This is a guide for service based businesses on how to cold call Fortune 500 companies and pitch them an innovative idea. Step by step guide on how we booked meetings with 6 Fortune 500 companies in 6 days.

Few weeks ago we hired a cold caller and the strategy has been working so well that we had to share it.

This is a cold calling strategy that works.

Cold email works, but in some situations cold calling works better.

What we’ve been doing is having our cold caller reach out to the enterprise for mobile app development projects.

And by enterprise I mean Fortune 500 companies. The biggest companies in the world.

In the first six days of our cold caller doing this we were able to score meetings with a bunch of well-known companies. I’m sure you recognize some of these logos.

This wasn’t hard. Why it wasn’t, remains an unknown to me.

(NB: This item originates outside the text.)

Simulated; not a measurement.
{"formula": "SbB3O6", "space_group": "C2", "property": "Seebeck coefficient against doping and temperature", "of": {"carriers": "electrons"}, "method": {"name": "Boltzmann equation at a constant relaxation time, on HSE06's bands with spin–orbit coupling, as our own script fitted them to its levels and r²SCAN's", "program": "The DFT code and BoltzTraP2 26.3.1", "known_error": "In our only tests with gaps over 1 eV in r²SCAN, on three oxides and TiCoSb, whose gaps reach 2.2 eV, it fell short of all 14 measured coefficients, typically by a third."}, "notes": ["BoltzTraP2 interpolated the bands from 367 k-points that symmetry leaves distinct, and misses further points near the edges by about 1 meV.", "Each mass is that of one parabolic band with as many electrons and the same conductivity or Seebeck coefficient.", "The values without an axis are for grains of all orientations side by side. In so low a symmetry the axes are the conductivity's principal ones, which are found anew at each doping and temperature.", "While one sign of carrier conducts, the coefficient depends on how the relaxation time changes with energy, and not on its length. The second set of values has scattering in proportion to the density of states, which in doped crystals missed measurements by more, nearly always falling short, and sometimes had the wrong sign.", "The highest power factor is sought among the dopings of 10¹⁷ to 10²¹ per cm³ that give the coefficient the carriers' own sign, and leave the Fermi level within 0.5 eV of the gap.", "Doping only moves the Fermi level in the static crystal's bands, which is crude at 10²¹ per cm³. Phonon drag and polarons are left out, and whether the crystal can be so doped or so heated isn't calculated.", "The remaining notes are on the crystal's structure and ground state.", "The gap in r²SCAN is typically 20 to 30% too narrow, by our tests."], "structure": {"cell": {"a": 7.122, "b": 5.016, "c": 6.421, "beta": 105.62}, "sites": [["Sb", "2a", 0, 0, 0], ["B", "2b", 0, 0.7339, 0.5], ["B", "4c", 0.2454, 0.5781, 0.302], ["O", "4c", 0.0932, 0.9133, 0.6876], ["O", "4c", 0.1481, 0.5671, 0.4536], ["O", "4c", 0.1984, 0.7259, 0.1166]], "relaxed_in": "r²SCAN", "starting_structure": "a calculated one, made by putting other elements into a structure from the Materials Project or the Crystallography Open Database and relaxing it with the learned potential PET-OMat"}, "values": {"net_doping_per_cm3": [1e+18, 1e+19, 1e+20, 1e+21], "seebeck_coefficient_microvolt_per_K": {"300 K": [-485, -290, -118, -30], "600 K": [-577, -380, -192, -64], "900 K": [-635, -437, -245, -96]}, "seebeck_coefficient_with_scattering_by_density_of_states_microvolt_per_K": {"300 K": [-434, -241, -78, -1], "600 K": [-520, -324, -139, -5], "900 K": [-571, -373, -181, -21]}, "seebeck_coefficient_by_axis_microvolt_per_K": {"best conducting": {"300 K": [-482, -287, -115, -28], "600 K": [-573, -376, -188, -57], "900 K": [-628, -430, -238, -83]}, "second": {"300 K": [-487, -291, -119, -30], "600 K": [-579, -382, -194, -61], "900 K": [-636, -439, -246, -90]}, "third": {"300 K": [-490, -294, -120, -35], "600 K": [-583, -385, -198, -80], "900 K": [-648, -451, -260, -125]}}, "conductivity_over_relaxation_time_1e18_per_ohm_m_s": {"300 K": [0.03, 0.3, 2.9, 20], "600 K": [0.028, 0.27, 2.6, 19], "900 K": [0.024, 0.24, 2.4, 17]}, "conductivity_over_relaxation_time_by_axis_1e18_per_ohm_m_s": {"best conducting": {"300 K": [0.045, 0.45, 4.3, 29], "600 K": [0.041, 0.41, 3.9, 27], "900 K": [0.035, 0.35, 3.4, 23]}, "second": {"300 K": [0.024, 0.24, 2.4, 18], "600 K": [0.023, 0.23, 2.2, 16], "900 K": [0.021, 0.21, 2.0, 15]}, "third": {"300 K": [0.019, 0.19, 1.9, 15], "600 K": [0.019, 0.19, 1.8, 15], "900 K": [0.017, 0.17, 1.7, 14]}}, "fermi_level_above_the_conduction_band_bottom_eV": {"300 K": [-0.08, -0.02, 0.07, 0.32], "600 K": [-0.22, -0.1, 0.04, 0.3], "900 K": [-0.38, -0.2, -0.01, 0.27]}, "conductivity_mass_in_electron_masses": {"300 K": [0.95, 0.95, 0.99, 1.4], "600 K": [1.0, 1.0, 1.1, 1.5], "900 K": [1.2, 1.2, 1.2, 1.6]}, "seebeck_mass_in_electron_masses": {"300 K": [0.94, 0.94, 0.94, 1.0], "600 K": [0.95, 0.96, 0.97, 1.1], "900 K": [1.0, 1.0, 1.0, 1.1]}, "highest_power_factor_over_relaxation_time_1e10_W_per_m_K2_s": {"300 K": 4.0, "600 K": 10, "900 K": 18}, "doping_at_that_power_factor_per_cm3": {"300 K": 7e+19, "600 K": 2e+20, "900 K": 4e+20}, "seebeck_coefficient_at_that_power_factor_microvolt_per_K": {"300 K": -137, "600 K": -141, "900 K": -146}, "gap_of_these_bands_eV": 5.29}, "ground_state": {"method": "r²SCAN", "program": "dft", "energy_above_hull_meV_per_atom": 0, "magnetic_order": "none"}, "notes_on_the_results": {"notes": ["The bands are r²SCAN's, corrected by a fit to HSE06's own levels at 65 k-points. Near the edges the fit misses a point that is left out of it by about 1 meV, on average.", "The bands have a gap of 5.29 eV, against a gap of 4.43 eV in r²SCAN with spin–orbit coupling.", "Within 0.3 eV of their bottom, the conduction bands have minima at the zone-boundary point k = (0, 0, 0.5) (one valley). Here k is in the reciprocal axes of the conventional cell. Valleys with a barrier of under 15 meV between them count as one."]}, "run_times": {"this_property": ["r²SCAN+SOC single point with band energies, 5 runs (10 atoms, 96 k-points): from 6 s (bands at 17 k-points) to 21 s (bands at 224 k-points) on 16 vCPUs (AMD EPYC), summing to 57 s.", "Gaussian-process model of a hybrid's correction to the bands, 3 runs: 1 to 2 s each on 4 vCPUs (Intel Xeon), summing to 5 s.", "HSE06+SOC single point with band energies, 2 runs (10 atoms, 48 k-points, light settings): 52 s (bands at 20 k-points) and 56 s (bands at 28 k-points) on 16 vCPUs (AMD EPYC).", "BoltzTraP2, band interpolation and Boltzmann transport (10 atoms, 6 bands, 367 irreducible k-points): 9 s on 4 vCPUs (Intel Xeon).", "BoltzTraP2, band interpolation and search for valleys (10 atoms, 6 bands, 367 irreducible k-points): 6 s on 4 vCPUs (Intel Xeon).", "Together these used 45 vCPU-minutes."]}}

But I think the reason falls somewhere between nobody cold calling at all or nobody cold calling correctly.

Either way, in this post I’m going to lay it all out. I’ll show you the exact strategy we’re using to make these calls and book these meetings.

But first, let me preface this with a very important question you need to ask yourself before you pursue enterprise clients.

Is your company ready to go from small businesses or whatever your current target is to very large companies, Fortune 500, Fortune 5000?

When do you know that you’re ready to move to that next level?

Answer: Have a solid business already.

Good things about enterprise – they’ve got really big ticket items, it’s a chance to make a worldwide impact especially if you’re doing anything like marketing.

The downside of the enterprise are very long sales cycles. Meaning it might take six, seven months or two to three times longer to close an enterprise deal as it would with a startup or even with a small to medium business.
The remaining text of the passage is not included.